If these problems happen, the first thing to do is determine if the problem is happening in your user account (a step that is part of a basic troubleshooting routine). To do this, simply log in to another user account (create one for testing purposes in the Accounts or Users & Groups system preferences if you don't have one), and then see if the keyboard works properly in that account. If so then you know the problem has to do with a configuration in your account only and is not a global issue.
Another quick option to try is replace the batteries for Bluetooth or other wireless keyboards, as this is a common reason why a wireless keyboard will stop working properly (though the system should notify you when the batteries are low).
Usually issues with keyboards are rooted in the user's account, and to tackle them first go to the user library (in Lion you will have to press the Option key and choose the Library from the Finder's "Go" menu), and then go to the Preferences folder in the Library. In this folder locate and remove the file called "com.apple.HIToolbox.plist," which is one of two preference files for "human interface" devices such as keyboards. After doing this, go to the "ByHost" directory within the preferences folder and remove all files that start with "com.apple.HIToolbox" in their names (sorting the list alphabetically will help locate these files).
With these preferences gone, simply log out and log back in, and try using the keyboard again. If the keyboard is still not working, then the last option to try with your user account is to remove the global preferences file, which contains language and input settings for your user account. To do this, open the Terminal utility and run the following command:
defaults delete -g
Another issue with keyboard configuration might be a specific hot key not working properly, or hot keys not working at all. In this case instead of removing configuration files, first try checking the Keyboard Shortcuts section of the Keyboard system preferences to see if the expected shortcut for a given function has changed. The shortcuts are categorized in the left-hand column and listed next to their respective modifier key on the right-hand column, along with a check box for enabling or disabling the shortcut.
If you cannot find your shortcut and have not created any custom ones, you can click the "Restore Defaults" button under the shortcut list to clear out any potential changes that might be causing your problem.
Sometimes the problem might not be with the shortcuts being used, but rather with the modifier key configuration of the keyboard. By default the modifier keys on the keyboard invoke their respective functions (that is, the Option key issues the "option" input to the system, and likewise for the Control, Caps Lock, and Command keys); however, OS X does support an option to change these keys around, which if done will alter how most hot keys work.
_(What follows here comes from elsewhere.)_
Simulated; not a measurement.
{"formula": "NiMn(SeO4)2", "space_group": "P-3m1", "property": "surface energy and band edges", "of": {"face": "(0 0 0 1)", "termination": "O, with half a plane of Mn at 0.38 Å and Se at 1.61 Å beneath it as cut"}, "method": {"name": "r²SCAN+U (U = 2.4 eV on Ni and 1.7 eV on Mn) on a slab, with HSE06 for the band edges that are marked so", "program": "dft", "known_error": "Magnets with a gap are untested, and on ten faces of other crystals ionisation energies were on average 0.8 eV too low in r²SCAN and 0.4 eV off in HSE06, and up to 1.7 and 1.1 too low. No slab in those tests had a U."}, "notes": ["The slab was started in the crystal's magnetic order, and no other was tried at the face.", "The moments are sizes, for each element's outermost atoms, however deep those lie. Each is within a sphere whose radius is about 0.4 of its atom's shortest bond, so a change in that bond at the face changes the value by that alone.", "The cut isn't flat, but goes round some atoms.", "The cut breaks 12.1 Mn–O (2.29 Å) bonds per nm², for the two new faces together.", "With a U, the d or f electrons at a face may have several states, and no other was sought.", "The slab is bare and stoichiometric. A learned potential (PET-OMat) chose its cut and starting positions, from which r²SCAN+U relaxed it, with its middle held. A reconstruction may have been missed.", "The remaining notes are on the crystal's structure and ground state.", "In our tests on oxides, the gap in r²SCAN with a U missed measured ones by 0.5 eV on average, and was about as often too wide as too narrow.", "r²SCAN+U can choose the wrong magnetic order, or give one to a crystal that really has none."], "caution": "Some of these results are doubtful; see the notes after them.", "structure": {"cell": {"a": 5.355, "c": 6.209}, "sites": [["Ni", "1a", 0, 0, 0], ["Mn", "1b", 0, 0, 0.5], ["Se", "2d", "1/3", "2/3", 0.3024], ["O", "2d", "1/3", "2/3", 0.5616], ["O", "6i", 0.163, 0.837, 0.2223]], "relaxed_in": "r²SCAN+U (U = 2.4 eV on Ni and 1.7 eV on Mn)", "starting_structure": "a calculated one from the Alexandria database", "slab": {"atoms": 72, "thickness_A": 18.6, "surface_cell": {"a": 5.35, "b": 9.27, "gamma": 90.0}}}, "values": {"surface_energy_J_per_m2": 0.45, "ionisation_energy_eV": 6.95, "electron_affinity_eV": 3.95, "ionisation_energy_hse06_eV": 7.63, "electron_affinity_hse06_eV": 3.51, "gap_at_face_eV": 3.0, "tensile_surface_stress_averaged_over_directions_N_per_m": 0.5, "outer_atoms_move_out_from_slab_middle_A": {"O": {"least": -0.28, "greatest": -0.14}}, "moment_within_spheres_of_topmost_atoms_μB": {"Mn": 4.06, "Ni": 1.72}, "their_moment_within_spheres_in_the_crystal_μB": {"Mn": 4.41, "Ni": 1.73}}, "ground_state": {"method": "r²SCAN+U", "program": "dft", "energy_above_hull_meV_per_atom": 136, "magnetic_order": "antiferromagnetic"}, "notes_on_the_results": {"notes": ["Relaxing moves O atoms by up to 1.0 Å, so the values are of a face that has rearranged, and may no longer end as it was cut."]}, "run_times": {"this_property": ["The learned potential PET-OMat, first guess at the structure, which DFT may not use (24 atoms): 9 s on 4 vCPUs (AMD EPYC).", "The learned potential PET-OMat, screening and relaxations of candidate slabs, 4 runs: from 4.1 min (at most 96 atoms, 1 face) to 18 min (at most 96 atoms, 8 faces) on 16 vCPUs, summing to 40 min.", "r²SCAN+U relaxation in a fixed cell, 6 runs (spin-polarised, cell with vacuum): from 32 s (48 atoms, 6 k-points, 6 steps) to 8.4 min (144 atoms, 3 k-points, 8 steps) on 16 vCPUs, summing to 26 min.", "r²SCAN+U single point, 12 runs (spin-polarised): from 12 s (48 atoms, 20 k-points) to 5.1 min (120 atoms, 6 k-points, cell with vacuum) on 16 vCPUs, summing to 20 min.", "r²SCAN+U single point with band energies, 3 runs (spin-polarised, cell with vacuum): from 90 s (72 atoms, 12 k-points, bands at 18 k-points) to 11 min (144 atoms, 4 k-points, bands at 14 k-points) on 16 vCPUs, summing to 21 min.", "r²SCAN+U single point with band energies (24 atoms, 24 k-points, bands at 1 k-point, spin-polarised): 37 s on 4 vCPUs (Intel Xeon).", "HSE06 single point with band energies (24 atoms, 24 k-points, bands at 4 k-points, spin-polarised): 94 s on 16 vCPUs (Intel Xeon).", "HSE06 single point, 3 runs (spin-polarised, cell with vacuum): from 5.2 min (48 atoms, 6 k-points) to 12 min (72 atoms, 4 k-points) on 16 vCPUs, summing to 27 min.", "Together these used 36 vCPU-hours.", "These runs were for 3 cuts of its faces together."]}}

To check for or adjust the modifier key assignments, go to the "Keyboard" tab of the Keyboard system preferences and click the "Modifier Keys..." button at the bottom of the window. In the resulting configuration panel you will be able to adjust your modifier key settings.
If the problem with your keyboard appears to be more global in nature, then you might try checking for any third-party input drivers or utilities you might have installed (such as those for non-Apple keyboards and mice). You can list the installed system extensions to better determine this by opening the System Profiler utility (called "System Information" in Lion) and choosing the "Extensions" section. Then scroll down to see if any of the extensions named remind you of an input management tool you might have installed, and then look into uninstalling it.
A final option for troubleshooting more global input issues is to download and install the latest Combo updater for your version of OS X, which can be found quickly by performing a google search for the version number followed by "Combo Update," such as "10.6.4 Combo Update" to get the updater for OS X Snow Leopard version 10.6.4. Download the update and apply it, and then reboot the system to see if the keyboard problems continue.